With Wisconsin already having passed a new law to create statewide turbine placement standards and Gov. Jim Doyle last week heralding the arrival of a bill based on recommendations by his Task Force on Global Warming, the commitment to renewable energy likely isn’t a passing fad.
The problem with it is the high costs associated with the relatively low energy output. PSC Chairman Eric Callisto noted Monday that renewable energy, for the moment, is more expensive than fossil fuel. Depending on what kind of turbines We Energies opts to use at Glacier Hills, the project costs could run as high as $434 million for up to 209 megawatts of electric generation.
It’s a high price to pay, but state officials along with renewable proponents keep talking about technological advances that are bound to make wind, solar and biomass more efficient energy sources in the future. The million dollar question is when are those advances going to happen?
The state has timelines. A statute is already in place requiring the state and utilities have 10 percent renewable energy output by 2015. And if the global warming task force bill passes, state law will require 25 percent by 2025.
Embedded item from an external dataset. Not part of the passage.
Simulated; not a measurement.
{"formula": "CaTaO2N", "space_group": "Pmc2_1", "property": "relaxed structure and ground state", "method": {"name": "MS2", "program": "VASP 6.6.1", "in_general": "The crystal is relaxed with density functional theory in VASP, a plane-wave PAW code, using MS2, a meta-GGA functional, with spin. DFT starts from a learned potential's guess (PET-MAD or PET-OMat) where that lies near the starting structure, and from the starting structure too where the guess goes far. A few collinear magnetic orders are tried wherever a moment survives, and the relaxation keeps the starting symmetry unless such an order lowers it. All this is at 0 K, for perfectly ordered crystals, without zero-point energy, spin–orbit coupling, a Hubbard U or long-range dispersion forces. VASP gives the energies, forces and stresses, and our own optimiser moves the atoms and the cell, with the stress corrected for the finite cutoff. In our tests, runs on one structure settled in states up to 0.17 eV per atom apart, and volumes were up to 8% too small.", "caveats": ["The real crystal has O and N mixed. This is an ordered model of it."]}, "values": {"volume_Å3_per_atom": 12.22, "density_g_per_cm3": 7.26, "formation_energy_eV_per_atom": -2.455, "band_gap_eV": 1.8, "least_direct_gap_eV": 1.85, "magnetic_order": "none"}, "structure": {"cell": {"a": 7.777, "b": 5.553, "c": 5.66}, "sites": [["Ca", "2a", 0, 0.2365, 0], ["Ca", "2b", 0.5, 0.2579, 0.0827], ["Ta", "4c", 0.2544, 0.2635, 0.5467], ["O", "2a", 0, 0.328, 0.5483], ["O", "2b", 0.5, 0.1521, 0.5036], ["O", "4c", 0.2034, 0.0382, 0.2361], ["N", "4c", 0.2954, 0.4655, 0.8154]], "relaxed_in": "MS2", "starting_structure": "a calculated one from the Materials Project", "before_relaxation": {"space_group": "Pmc2_1", "cell": {"a": 7.858, "b": 5.597, "c": 5.715}, "sites": [["Ca", "2a", 0, 0.2321, 0], ["Ca", "2b", 0.5, 0.2577, 0.0868], ["Ta", "4c", 0.2541, 0.2654, 0.5494], ["O", "2a", 0, 0.332, 0.5555], ["O", "2b", 0.5, 0.1533, 0.5084], ["O", "4c", 0.202, 0.0376, 0.2414], ["N", "4c", 0.296, 0.4643, 0.8212]]}}, "notes_on_the_results": {"notes": ["Relaxed CaTaO₂N: space group Pmc2_1, 20 atoms in the primitive cell, 12.22 Å³ per atom, 7.26 g/cm³", "Neighbours: Ca1 has 8 O (6 at 2.35 to 2.66 and 2 at 3.14 to 3.15 Å) and 2 N at 2.83 Å [2 more N at 3.35 Å]. Ca2 has 4 O (1 at 2.32, 1 at 2.45 and 2 at 2.75 Å) and 4 N (2 at 2.48 and 2 at 2.57 Å) [2 more O at 3.31 to 3.33 Å]. Ta has 2 N at 1.92 and 2.02 Å and 4 O at 2.01 to 2.19 Å [TaN₂O₄ octahedron, angles 84 to 97°]. O1 has 2 Ta at 2.01 Å (159° apart) and 4 Ca (2 at 2.43 to 2.61 and 2 at 3.14 to 3.15 Å). O2 has 2 Ta at 2.02 Å (142° apart) and 2 Ca at 2.32 and 2.45 Å. O3 has 2 Ta at 2.03 and 2.19 Å and 3 Ca (1 at 2.35, 1 at 2.66 and 1 at 2.75 Å). N has 2 Ta at 1.92 and 2.02 Å (158° apart) and 3 Ca (1 at 2.48, 1 at 2.57 and 1 at 2.83 Å). The shortest Ca–Ta distance is 3.24 Å, Ta–Ta 3.82 Å and Ca–Ca 3.86 Å.", "Formation energy: −2.455 eV per atom, from fcc Ca (space group Fm-3m), bcc Ta (space group Im-3m), O₂ molecules and N₂ molecules.", "Magnetism: no moments survive from a start with parallel spins.", "Band gap (MS2): 1.80 eV, indirect, from the zone-boundary point k = (0.5, 0, 0) to Γ. The least direct gap is 1.85 eV, at Γ. Here k is in the reciprocal axes of the conventional cell."]}, "run_times": {"this_calculation": ["The learned potential PET-MAD, first guess at the structure, which DFT may not use (20 atoms): 10 s on 4 vCPUs (AMD EPYC).", "VASP, MS2 single point, 2 runs (20 atoms): 8.2 min (90 k-points) and 27 min (24 k-points, spin-polarised, light settings) on 4 vCPUs (AMD EPYC).", "The learned potential PET-OMat, finite-difference Hessian to precondition DFT's relaxation (20 atoms): 12 s on 4 vCPUs (Intel Xeon).", "VASP, MS2 relaxation (20 atoms, 24 k-points, 3 steps): 4.2 min on 16 vCPUs (AMD EPYC).", "VASP, MS2 single point with band energies (20 atoms, 36 k-points, bands at 104 k-points): 9.1 min on 16 vCPUs (Intel Xeon).", "Together these used 5.9 vCPU-hours."]}}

Can they get there? One person’s vision of the future seems as good as the next at this point. In 1989, the producers of “Back to the Future Part II” envisioned 2015 as a time with flying cars and a Chicago Cubs World Series ring. As a fan of both the Cubs and averting road congestion, I have to say their world is extremely appealing to me.
As a realist (read: Cubs fan), I also doubt we’ll see all that in just five years.
But more efficient turbines and solar panels by then? It’s certainly possible. Look at the technological advances in the last decade.
That might be the bigger point. If someday less or smaller turbines can generate more power, then isn’t the land being zoned now clearing the way for more future power? Opposition will always face the projects, but they may not be final products as much as steps in a better direction.
Just like getting rid of Milton Bradley was a step in the right direction for the Cubs. I mean, there’s always next year.